JSE-listed technology company Allied Technologies (Altech) has bought Cape-based Swist Technology Solutions (Swisttech) for R52 million.
Altech says it will pay R30 million upfront and the balance over three years, based on certain agreed targets that Swisttech needs to achieve over that time. Swisttech was a sister company to popular social media group MXit when both companies were housed in Swist Group.
Swisttech is an independent software vendor, which focuses on infrastructure and integration services, mobility services and software development. It is also a “major” billing software vendor in the local market, says Altech.
The listed company explains Swisttech has “significant” synergies with other Altech operations, especially with Altech ISIS.
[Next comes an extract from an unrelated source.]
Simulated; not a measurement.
{"formula": "SrGaSbO", "space_group": "P6_3mc", "property": "elastic stiffness", "method": {"name": "r²SCAN, from the stresses under strains of about 1% with the atoms relaxed, at 0 K", "program": "dft", "known_error": "In our tests of r²SCAN on semiconductors and insulators without moments, the bulk modulus was typically 6% from the measured one (167 crystals), and the shear modulus 4%, mostly too high (57)."}, "notes": ["The constants are the independent ones, in Voigt's notation, with x along a and y in the plane of a and b.", "The first three moduli are a polycrystal's, as Hill's means of Reuss's and Voigt's bounds, and they give the sound speeds and the Debye temperature. The hydrostatic bulk modulus is a single crystal's, in the limit of zero pressure. The minimum conductivity is Cahill's estimate of what vibrations alone would carry in the same solid fully disordered, at high temperature, and isn't the crystal's.", "An elastically stable crystal can still have unstable vibrations.", "The values leave out spin–orbit coupling.", "The remaining notes are on the crystal's structure and ground state.", "The gap in r²SCAN is typically 20 to 30% too narrow, by our tests.", "With spin–orbit coupling a gap in r²SCAN is usually too narrow, so it needn't be nearer the real one than the gap without."], "caution": "The crystal's structure or ground state is in some doubt; see the notes after the results.", "structure": {"cell": {"a": 4.216, "c": 12.336}, "sites": [["Sr", "2b", "1/3", "2/3", 0], ["Ga", "2a", 0, 0, 0.2012], ["Sb", "2b", "1/3", "2/3", 0.2857], ["O", "2a", 0, 0, 0.0501]], "relaxed_in": "r²SCAN", "starting_structure": "a guess, made by putting other elements into another crystal's structure, and relaxing or resizing it with learned potentials"}, "values": {"bulk_modulus_GPa": 52.4, "shear_modulus_GPa": 31.4, "young_modulus_GPa": 78.5, "poisson_ratio": 0.25, "elastically_stable": true, "elastic_constants_GPa": {"C11": 114, "C12": 41.5, "C13": 23.8, "C33": 78.8, "C44": 25.7}, "density_g_per_cm3": 5.16, "hydrostatic_bulk_modulus_GPa": 51.0, "bulk_modulus_bounds_GPa": [51.0, 53.8], "shear_modulus_bounds_GPa": [30.8, 32.0], "universal_anisotropy_index": 0.25, "bulk_over_shear_modulus": 1.67, "young_moduli_along_x_y_z_GPa": [95.6, 95.6, 71.5], "linear_compressibilities_along_x_y_z_per_TPa": [4.95, 4.95, 9.7], "longitudinal_sound_speed_km_per_s": 4.27, "transverse_sound_speed_km_per_s": 2.47, "mean_sound_speed_km_per_s": 2.74, "debye_temperature_K": 284, "minimum_lattice_thermal_conductivity_W_per_m_K": 0.62}, "ground_state": {"method": "r²SCAN", "program": "dft", "energy_above_hull_meV_per_atom": 7, "magnetic_order": "none"}, "notes_on_the_results": {"notes": ["The remaining notes are on the crystal's structure and ground state.", "The crystal lies 7 meV per atom above another structure of this formula, one from our own calculations in space group R3m."]}, "run_times": {"this_property": ["r²SCAN relaxation in a fixed cell for the elastic constants, 3 runs (8 atoms, 147 k-points): from 15 s (2 steps) to 24 s (4 steps) on 4 vCPUs (AMD EPYC), summing to 62 s.", "r²SCAN relaxation in a fixed cell for the elastic constants, 2 runs (8 atoms, 147 k-points): 17 s (4 steps) and 18 s (5 steps) on 16 vCPUs (AMD EPYC).", "Together these used 13 vCPU-minutes."]}}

Altech ISIS, a South African-based telecoms solutions provider and systems integrator, is a division of Altech Information Technologies, a subsidiary of the Altech group. The unit was established in 1984 and its solutions support more than 60 million subscribers.
Altech CEO Craig Venter says the deal “enhances our ability to move up the value chain by providing end-to-end solutions, particularly into the financial services and telecoms industries”.
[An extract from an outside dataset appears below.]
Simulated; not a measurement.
{"formula": "Nb4Ru5In", "space_group": "P4/mmm", "property": "magnetic ground state among collinear orders", "method": {"name": "r²SCAN", "program": "dft", "known_error": "On metals with no moment on V to Ni or in an f shell in our tests, it told rightly whether a magnet has a net moment or is an antiferromagnet in 4 of 7, gave moments to 7 of 18 that have no magnetic order, and made weak magnets' moments several times too large. Its competing phases and elements may have used any of our builds. Put on one zero, their energies agreed within 0.13 meV per atom in nine of ten, but about one magnetic run in fifty ended in another state."}, "notes": ["The moments are spins alone, and a site's is that within a sphere whose radius is about 0.4 of its atom's shortest bond.", "A label such as Nb1 counts that element's sites, in the structure's order.", "The polarisation is averaged over about 0.1 eV."], "caution": "Some of these results are doubtful; see the notes after them.", "structure": {"cell": {"a": 3.193, "c": 15.657}, "sites": [["Nb", "2g", 0, 0, 0.0991], ["Nb", "2g", 0, 0, 0.2985], ["Ru", "1c", 0.5, 0.5, 0], ["Ru", "2h", 0.5, 0.5, 0.1972], ["Ru", "2h", 0.5, 0.5, 0.3905], ["In", "1b", 0, 0, 0.5]], "relaxed_in": "r²SCAN", "starting_structure": "a calculated one from the Alexandria database"}, "values": {"magnetic_order": "ferromagnetic", "kind_of_order_is_decided_in_this_method": false, "net_moment_μB_per_formula_unit": 1.36, "magnetisation_T": 0.099, "site_moments_μB": {"Nb1": 0.06, "Ru1": 0.38, "Ru2": 0.38, "Ru3": 0.06}, "spin_polarisation_at_fermi_level_percent": 45, "list_of_orders": [{"order": "parallel spins", "energy_meV_per_magnetic_atom": 0}, {"order": "spins opposed in none of the Ru1–Ru2 pairs at 3.09 Å, none of the Ru1–Ru1 pairs at 3.19 Å and all of the Ru2–Ru2 pairs at 9.48 Å", "energy_meV_per_magnetic_atom": 0.1}, {"order": "spins opposed in half of the Ru1–Ru2 pairs at 3.09 Å, none of the Ru1–Ru1 pairs at 3.19 Å and all of the Ru2–Ru2 pairs at 9.48 Å", "energy_meV_per_magnetic_atom": 4.9}, {"order": "spins opposed in all of the Ru1–Ru2 pairs at 3.09 Å, none of the Ru1–Ru1 pairs at 3.19 Å and none of the Ru2–Ru2 pairs at 9.48 Å", "energy_meV_per_magnetic_atom": 5.9}]}, "ground_state": {"method": "r²SCAN", "program": "dft", "energy_above_hull_meV_per_atom": 67}, "notes_on_the_results": {"notes": ["By their coarse meshes of k-points, the list's energies can be several meV off.", "The magnetic order is undecided, since the lowest states are too close to rank with confidence. One of them has opposed spins and no net moment, and the values are for another. DFT often gives a metal weak moments that the real one lacks, so this one's may not be real.", "This is the lowest state found from 15 collinear starts. The list's distances and energies, per magnetic atom, are from rougher runs with fewer k-points, on the structure relaxed from parallel spins. With the full k-points, and relaxed only where that promised a gain, the best other state lies within 0.1 meV per magnetic atom of it. The list leaves out further states, from +6.0 up. The atoms that count as magnetic here are 3/5 of the Ru.", "The ground state leaves out spin–orbit coupling, which is strong on Ru, and can change or remove the moments, and with them the order and any gap."]}}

Venter adds Swisttech will also enhance Altech's earning profile. Altech warned on Friday that its full-year earnings to February were likely to be flat compared with the previous year, which could derail a 10-year record.
Swisttech will also enable Altech to offer a turnkey billing solution, which is attractive to network operators, notes Venter. Swisttech's core focus includes delivering infrastructure services, integration services, and developing applications, products and solutions.
Altech will keep existing Swisttech management and staff and has entered into four-year contracts with the company's CEO, Yanesh Ramiah, and key staff. Altech had cash-on-hand of R318 million at the half-year to August.